U.S. District Judge L. Scott Coogler sentenced NORMAN JAMES SECOR, 67, on four counts of making false claims against the government by filing or aiding in the filing of false income tax returns and supporting documents between June 2008 and February 2009. Judge Coogler also ordered Secor to pay the IRS $204,172 in restitution, which was part of Secor's November plea agreement with the government. Secor must report to prison April 28, and serve three years of supervised release after completing his prison term.
"The Internal Revenue Service will pursue all individuals who participate in schemes designed to undermine the integrity of the U.S. tax system,” Hyman-Pillot said. "As an agency, we are dedicated to maintaining the public’s confidence in our efforts to enforce the tax laws. As a result, today’s sentence of Norman Secor should serve as a reminder that individuals will face consequences for committing tax violations and defrauding the government.”

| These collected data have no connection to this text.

# Surrogate-model predictions for materials that may not exist (not calculations)

We ran ML-r2SCAN on PdSi/GaAs(110) and found that its interfacial energy γ is 0.80 J/m^2.

When P6422 TaSi2(10-10) on P63/mmc MoS2(0001) is calculated with ML-r2SCAN+rVV10 (remark: this method failed a lab check), the work of separation (WoS) is 1.11 J/m^2.

When Ca4HfGa2GeO11 [No. 2] is calculated with ML-HSE06, the electronic part of the relative permittivity (εel) is 3.71.

We ran ML-r2SCAN on largely disordered Pb3Ir in contact with HfO2 (remark: a learned potential made the glass; this method failed a lab check) and found that its eWF is 4.14 eV.

When SrHfSc2SO5 [P63/mmc] (at 300 K) is calculated with ML-r2SCAN, the isotope-pure lattice thermal conductivity (LTC) is 7.4 W/mK.

When Bi2RuS7 [No. 15] is calculated with ML-r2SCAN+rVV10, the estimated electronic band gap is 0.57 eV.

When amorphous SiO2/HfO2 with an oxide layer of 50% Ba and 50% Gd is calculated with ML-r2SCAN (remark: a learned potential made the glass; this method failed a lab check; the HfO2 is largely crystalline), the ΔVt is -0.970 V.

We ran ML-HSE06 on Ca2BiGaO6 [No. 14] and found that its estimated electronic band gap is 2.75 eV.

Q: What does ML-DFT-r2SCAN give for Na₃RhF₆ (P2₁/c)?
A: The r2SCAN gap without the coupling is 2.82 eV.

# Neural-network predictions for known or invented materials

compound & space group & system & functional & remark & result \\
\hline
amorphous SiO2/HfO2 with an oxide layer of 75% Al and 25% B & - & - & ML-r²SCAN & a learned potential made the glass; this method failed a lab check; the HfO2 is largely crystalline & threshold shift 0.136 V \\
Pb (001)/α-cristobalite-type SiO₂ (111) & - & - & ML-r2SCAN+rVV10 with HSE06 band edges & - & electron barrier 4.65 eV \\
Cu2PdTe3 & Imm2 & (112) surface & ML-r²SCAN & - & surface energy 0.41 J/m2 \\
In₀.₃₁₂₅Al₀.₆₈₇₅As₀.₆₈₇₅Sb₀.₃₁₂₅–In₀.₈₁₂₅Al₀.₁₈₇₅As₀.₅₆₂₅P₀.₄₃₇₅ heterointerface, pseudomorphic on In₀.₆₂₅Al₀.₃₇₅As(001) & - & - & ML-HSE06 with spin–orbit coupling & this method failed a lab check & electron barrier from the first layer into the second -0.58 eV \\
Y₂HfS₅ & No. 63 & - & ML-r2SCAN+rVV10 & - & electron effective mass 0.93 m_e \\
amorphous Pb–Bi–O (27.3 at.% Pb, 18.2 at.% Bi and 54.5 at.% O) & - & - & ML-r2SCAN with HSE06's shift & a learned potential made the glass; this method failed a lab check & estimated Tauc gap 2.74 eV \\
amorphous AsSbSe (atomic ratio As:Sb:Se = 39:21:40) & - & - & ML-r2SCAN+D3 & a learned potential made the glass & formation energy -0.02 eV/atom \\
AgAlP₂Se₆ (2L) & - & - & ML-r2SCAN+rVV10 & this method failed a lab check & work of separation 0.257 J/m² \\
amorphous Si–Ba–Al–O–N (30.2 at.% Si, 4.7 at.% Ba, 4.3 at.% Al, 39.5 at.% O and 21.3 at.% N) & - & - & ML-r²SCAN & a learned potential made the glass & static dielectric constant 7.48 \\
LiBa2B5O10 & P21/m & (10-3) surface & ML-r²SCAN & - & surface energy 0.64 J/m2 \\
CuHg₉O₁₀ & No. 2 & (120) surface & ML-r2SCAN+U & - & ionization potential 5.70 eV \\
TaB contact to ZnS (001) & - & - & ML-r2SCAN with HSE06 band edges & this method failed a lab check & electron barrier 1.08 eV \\
ThFe₂B₂ & No. 180 & - & ML-r²SCAN & - & mean linear thermal expansion at 300 K 7.1 ppm/K \\
amorphous Ta–Al–Zr–Ti–O (12.5 at.% Ta, 10.2 at.% Al, 6.9 at.% Zr, 3.3 at.% Ti and 67.1 at.% O) & - & - & ML-r²SCAN & a learned potential made the glass & static dielectric constant 16.7 \\
AlAs₀.₁₂₅Sb₀.₈₇₅–InP₀.₅Sb₀.₅ heterointerface, pseudomorphic on InP₀.₅Sb₀.₅(110) & - & - & ML-HSE06 with spin–orbit coupling & this method failed a lab check & electron barrier from the first layer into the second -0.95 eV \\
In₀.₀₆₂₅Ga₀.₉₃₇₅Sb–Al₀.₆₈₇₅Ga₀.₃₁₂₅Sb heterointerface, pseudomorphic on InAs(110) & - & - & ML-HSE06 with spin–orbit coupling & this method failed a lab check & hole barrier from the first layer into the second 0.32 eV \\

| Formula | Symmetry | Case | Theory | Remark | Result |
|---|---|---|---|---|---|
| tetragonal CuZrMg₂ | I4/mmm | (107) slab | ML-r2SCAN | - | E_vac − E_F 3.7 eV |
| GaAs(100)–AuAl₂ interface | - | - | ML-r2SCAN | - | interface energy per unit area 0.9 J/m² |
| tetragonal MoLi₄O₅ | P42₁2 | - | ML-r2SCAN | - | predicted band-gap energy 3.3 eV |
| rhombohedral In₄HgP₄S | R3m | cobalt incorporated on the indium sublattice, under the most favorable growth conditions for the defect | ML-r2SCAN+rVV10 with HSE06 band edges | further charges may be stable | formation energy ΔE_f with the Fermi level at the center of the bandgap 2.1 eV |
| amorphous Sc51Al25Si24 oxide | - | - | ML-r2SCAN with HSE06's shift | a learned potential made the glass; this method failed a lab check | predicted Tauc band gap 5.8 eV |
| tetragonal SnY₂Te | I4₁/amd | (100) slab | ML-r2SCAN | - | surface energy per unit area 0.6 J/m² |
| monolayer MoSSe (Se side down) on HfTe2 | - | - | ML-r2SCAN+rVV10 with HSE06 band edges | this method failed a lab check | n-type Schottky barrier height 1.2 eV |
| monoclinic MoBe₄TiN₆ | C2/c | carriers: holes | ML-HSE06 with spin-orbit coupling where it matters, averaged at 300 K, over all directions | - | avg. m_h* at the HSE06 level 0.7 m₀ |
| monoclinic Al₆Mg₅Rb₂C₂O₁₈ | P2₁/c | - | ML-HSE06 | - | ion-clamped dielectric constant 2.4 |
| monoclinic tungsten trioxide-structured WO₃(010) with a Sb(0001) overlayer | - | - | ML-r2SCAN+rVV10 | this method failed a lab check | ideal work of separation (W_sep) 0.4 J/m² |
| amorphous Ge₄₀In₃Se₅₇ | - | - | ML-r2SCAN+rVV10 | a learned potential made the glass | formation energy relative to the pure elements -0.2 eV/atom |
| Pm-3n W(110) on Ibam Ba2ZnBi2(010) | - | - | ML-r2SCAN+rVV10 | this method failed a lab check | separation work 1.8 J/m² |
| triclinic ordered CsHf₀.₇₅Ti₀.₂₅CuS₃ | P1̄ | temperature: 300 | ML-r2SCAN+rVV10 | - | lattice contribution to the thermal conductivity at 300 K (directional average, single isotope per element, r2SCAN + BTE) 1.1 W m⁻¹ K⁻¹ |
| rhombohedral RhAlO₃ | R3̄ | (011̄2) slab, from the bulk band edges | ML-r2SCAN | - | ionization potential (IP) 5.5 eV |
| orthorhombic ZrFBi | Pmmn | - | ML-r2SCAN | - | Drude plasma energy ħΩ_p 3.6 eV |
| CuZn2 | P21/m | neutral Cu vacancy, Cu-rich | ML-r2SCAN | - | energy of formation 0.4 eV |
| orthorhombic ordered Mg₀.₅Zn₀.₅S | Pna2₁ | - | ML-r2SCAN, without spin-orbit coupling, over all directions | - | conduction-band effective mass 0.24 m₀ |
| hexagonal Ho(101̄0) deposited on tetragonal BaTiO₃(100) | - | - | ML-r2SCAN+rVV10 | this method failed a lab check | separation work 3.1 J/m² |
| amorphous 67.5Al₂O₃–29.1SiO₂–3.4Y₂O₃ (mol%) | - | - | an ML model of a learned potential | - | mass density ρ_m 2.9 g/cm3 |
| amorphous Fe (density 3.324 g/cm³) | - | - | ML-r2SCAN+rVV10 | a learned potential made the glass | formation energy relative to the pure elements 0.4 eV/atom |
| monoclinic TiMgP₄O₁₂ | C2/c | - | ML-r2SCAN+U and HSE06 | - | ion-clamped dielectric constant 2.5 |
| TlAu2InTe4 | I222 | - | ML-r2SCAN | - | conduction-band effective mass 0.4 m₀ |
| orthorhombic perovskite-structured LaGaO₃(120) with an Ir(001) overlayer | - | - | ML-r2SCAN+rVV10 with HSE06 band edges | - | n-type Schottky barrier height 2.8 eV |
| LaTaO4 | P21/c | N on O's site, in the growth that favours it most | ML-r2SCAN with HSE06 band edges | further charges may be stable | formation energy ΔE_f with the Fermi level at the center of the bandgap 1.5 eV |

# Neural-network predictions for materials that may not exist

1. rhombohedral CuPd$_{2}$F$_{6}$ [R3, #146]: ML-r²SCAN+U shifted to the HSE06 gap n (E ∥ c, λ = 589 nm) 1.9
2. rhombohedral Rh$_{3}$AlLi$_{4}$O$_{8}$ [R$\bar{3}$m, #166]: ML-r2SCAN meta-GGA splitting of the top two valence bands 0.07 eV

# ML estimates for possibly hypothetical materials (not simulated directly)

[ML-r2SCAN] melt-quenched amorphous B0.6Y0.4O1.5 (remark: a learned potential made the glass): static relative permittivity = 10
[ML-r2SCAN with HSE06 band edges] Ca2In on β-Ga2O3(-201) (remark: this method failed a lab check): electron barrier height = -0.2 eV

Values estimated by a neural network for real and hypothetical materials (not first-principles results).

orthorhombic Mn3Al9Ga3Cu in Pnma, orthorhombic by ML-r2SCAN meta-GGA → estimated electronic band gap 0.00 eV
orthorhombic Ta3BN2 in Immm, orthorhombic by ML-r2SCAN meta-GGA → Drude plasma frequency 6.48 eV
tetragonal Hf4V2IrPd in P4/mmm, tetragonal by ML-r2SCAN meta-GGA → compression modulus 150 GPa
tetragonal HfTi5Sb2 in P-4m2, tetragonal by ML-r2SCAN meta-GGA → Drude plasma frequency 2.44 eV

Estimates, from a fitted model

Columns: ML-estimated formation enthalpy [eV/atom]; ML-estimated shear modulus [GPa]; ML-estimated volume per atom [Å^3]; ML-estimated incompressibility [GPa]; ML-estimated thermal conductivity [W/(m K)]
GaNa₃C₃O₉ -1.90, 26.0, 11.25, 52, 1.84
P2S3 -0.25, 11.0, 23.1, 13.7, 2.91
MoZn₇P₃N₁₁ -0.58, 86, 11.00, 176, 7.4
Ru₃C₂ (#62) 0.12, 133, 10.61, 316, 20.4
Eu₂.₈₂Ho₀.₁₈O₄ -3.44, 55, 15.66, 127, 2.91
ZnMg -0.12, 27.7, 17.87, 52, 68
ScBr₃ -1.99, 10.0, 30.5, 15.5, 1.70
Zn₂K₂O₃ -1.67, 27.1, 15.73, 65, 2.77
Rh₂Co₅ -0.01, 90, 12.03, 204, 90
Ga₆Mn -0.10, 54, 17.73, 77, 14.1
Tm₂Ba₄O₇ -3.33, 42.9, 18.53, 89, 1.20
Pt₂K₅O₁₀ -1.08, 17.9, 16.48, 44.2, 2.18
YbCdI3Br2 -1.33, 7.2, 37.2, 14.6, 0.68
Fe₂S₃ -0.54, 37.9, 15.86, 62, 5.1
Cu3BiSe4 -0.23, 17.8, 22.9, 61, 4.34
Au₅Cu₇Zr₃ -0.33, 53, 15.31, 146, 19.4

Estimates, from a fitted model

# ML-estimated lattice constant a [Å]; ML-estimated compression modulus [GPa]; ML-estimated hardness [HV]; ML-estimated thermal conductivity [W/(m K)]; ML-estimated formation enthalpy [eV/at.]
Ca₂Cu₂O₂PbS₂ (I4/mmm, no. 139) = 3.980 71 301 1.58 -1.6
SmInSe (P6̄2m, no. 189) = 5.335 59 217 8.5 -1.4
Cd₀.₅Be₀.₅Te (F4̄3m, no. 216) = 6.224 51 200 3.61 -0.44
Ga₀.₀₈Al₃.₉₂C₃ (R3̄m, no. 166) = 3.305 173 1050 14.0 -0.31
Al₂LaPb (Fm3̄m, no. 225) = 5.629 64 266 19.2 -0.48
Nb2SiO (P63/mmc) = 3.463 211 909 19.7 -1.4
NaSn0.3Ge0.7As (P63mc) = 4.211 35.8 282 1.76 -0.34
LuCoIn5 (P4/mmm) = 4.492 80 209 49.5 -0.29
Ta₀.₃Ni₀.₇ (Fm3̄m, no. 225) = 3.655 210 581 35.1 -0.30
NaGaNiCl₆ (P4₂/mnm, no. 136) = 6.81 21.4 137 1.52 -1.4
CsTlO₂ (R3̄c, no. 167) = 4.333 74 225 1.53 -1.1
TiAsF6 (I4/mmm) = 6.98 17.7 227 1.64 -2.8
TbRb₃Sb₂O₈ (P3̄m1, no. 164) = 5.930 55 307 1.75 -2.2
V₂GaFe₃ (P6₃/mmc, no. 194) = 4.711 187 928 12.5 -0.26
CrAg₃BrO₄ (P4/nmm, no. 129) = 7.25 51 159 0.89 -0.9
CsCu₃Se₂ (P3̄m1, no. 164) = 4.514 26.7 124 0.65 -0.56
F (Fm-3m) = 4.844 4.10 53 2.83 -0.16
RuS₃ (P6₃/mcm, no. 193) = 7.19 98 1025 10.6 -0.54
Pb₂PtS (Fm3̄m, no. 225) = 6.292 75 174 10.5 -0.41
CrFeGe (P-62m) = 5.209 139 494 5.5 -0.13
Sm₈P₁₁Pt₁₈ (P6̄m2, no. 187) = 5.313 166 521 9.1 -1.1
CeGeCrO₅ (P3₁, no. 144) = 6.77 147 1109 3.23 -2.8
Zr₃Bi₄P₄ (I4̄2m, no. 121) = 5.847 75 368 8.0 -0.69
Ti₁.₈₄Fe₀.₁₆CuS₄ (Fd3̄m, no. 227) = 10.71 100 367 1.65 -1.2
Hf₂Cu₃Zn₂ (R3m, no. 160) = 7.18 131 541 23.2 -0.27
Na₂As₂Sn₂O (I4/mmm, no. 139) = 4.505 35.2 228 1.23 -0.73
Al₃Sc₀.₈Hf₀.₂ (Pm3̄m, no. 221) = 4.315 93 283 36.7 -0.45
Nd0.9Tm0.1B5.9 (Pm-3m) = 4.215 170 2412 59 -0.48
Al0.83Zn0.17 (Fm-3m) = 5.168 76 149 138 -0.03
NaMnMg₂F₇ (Fd3̄m, no. 227) = 7.54 80 301 2.68 -3.5
SrGe₂Ru₂ (I4/mmm, no. 139) = 4.209 81 519 18.4 -0.52
LaSb₃ (Pm3̄m, no. 221) = 4.643 52 167 14.8 -0.74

Learned estimates of DFT results for materials that may not exist (not calculations)

compound  symmetry  system  theory  result
Ge12AuGa3  P4/mmm  -  ML-r2SCAN  highest plasma frequency 3.86 eV
LiCCoO₄  No. 74  -  ML-r2SCAN shifted to the HSE06 gap  birefringence at long wavelengths 0.189
HgGe₂Bi₂  No. 141  -  ML-r2SCAN+rVV10  interband ε2 (1 eV) 34.0
Mg₃Mn₄Ge₄  No. 71  -  ML-r2SCAN  mean sound speed 3.06 km/s
GaAg₄₀Zn₁₅  No. 1  -  ML-r2SCAN  states at Fermi level 0.249 per eV per atom
Pt₃GaSi₅  No. 31  -  ML-r2SCAN  permittivity at 633 nm (ε2) 11.5
Ag₂MgSiTe₄  No. 121  -  ML-r2SCAN+rVV10 and r2SCAN  mean longitudinal polar phonon 27.5 meV
Ba₂ZnAs₂  No. 72  for T = 300 K  ML-r2SCAN+rVV10  tunnelling percent of conductivity 8.0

| Crystal | Symmetry | Method | Total integrated IR intensity [km/mol] |
|---|---|---|---|
| Cs₁₁Y₃Te₆S₁₂ | P2₁ | ML-r2SCAN+rVV10 and r2SCAN | 4257 |
| Rb₆Mg₁₂B₆Se₁₄S₂₁ | P1̄ | ML-r²SCAN | 5506 |
| CaMnTeO₆ | P312 | ML-r2SCAN+U and HSE06 | 6668 |
| Y₂BaTiO₆ | R3 | ML-r²SCAN | 11918 |
| ScTeI | P63/m | ML-r²SCAN | 1108 |
| SnAsPS₆ | P2₁ | ML-r2SCAN+rVV10 and r2SCAN | 3094 |
| Ag₃CrO₄Cl | P4̄3m | ML-r²SCAN | 4091 |
| Ba₂Sr₂SeN₂ | Ima2 | ML-r²SCAN | 6109 |
| RaAg₂SiTe₂Se₂ | C2 | ML-r2SCAN+rVV10 and r2SCAN | 1399 |
| In₈SiAg₂HgSe₁₁S₅ | P2₁/c | ML-r²SCAN | 4894 |
| GaSi4C4N | C2 | ML-r2SCAN and PBEsol+U | 11370 |
| PbCo₂(LiAsO₃)₃ | Cm | ML-r2SCAN+U and HSE06 | 10704 |
| Mg₂ZnWN₄ | I4̄2m | ML-r²SCAN | 8064 |
| YScPSe₂S | Pbca | ML-r²SCAN | 2595 |
| Ti2Co2InSb | I-42d | ML-r²SCAN | 4680 |
| RbErS₂ | R3̄m | ML-r2SCAN+rVV10 and r2SCAN | 1347 |
| Ca₂TiON₂ | Cmc2₁ | ML-r²SCAN | 7073 |
| K2B2Te7 | C2/c | ML-r²SCAN | 1698 |
| Ba₄PuFe₄ClO₁₂ | P4/nmm | ML-r2SCAN and PBEsol+U | 21952 |
| YGeMoO₆ | P4₂nm | ML-PBEsol+U | 12370 |
| LaSnMoO₆ | P4₂nm | ML-PBEsol+U | 12079 |
| CaZnO₂ | P3₁21 | ML-r²SCAN | 2219 |
| BaNiP₂O₇ | P1̄ | ML-r2SCAN+U and HSE06 | 7303 |
| LiInMo₃Se₈ | P3m1 | ML-r2SCAN+U | 1408 |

Secor was indicted last year on charges that he filed, or helped others file, 12 false tax returns claiming $5.2 million in refunds. Each false tax return contained a claim that interest income had been earned during the tax year on a certain type of bond, and that the taxpayer was entitled to a refund of federal income taxes withheld on those earnings. No such earnings or withholdings actually had occurred.
IRS, Criminal Investigation, investigated the case, which Assistant U.S. Attorneys George Martin and Robin Beardsley Mark prosecuted.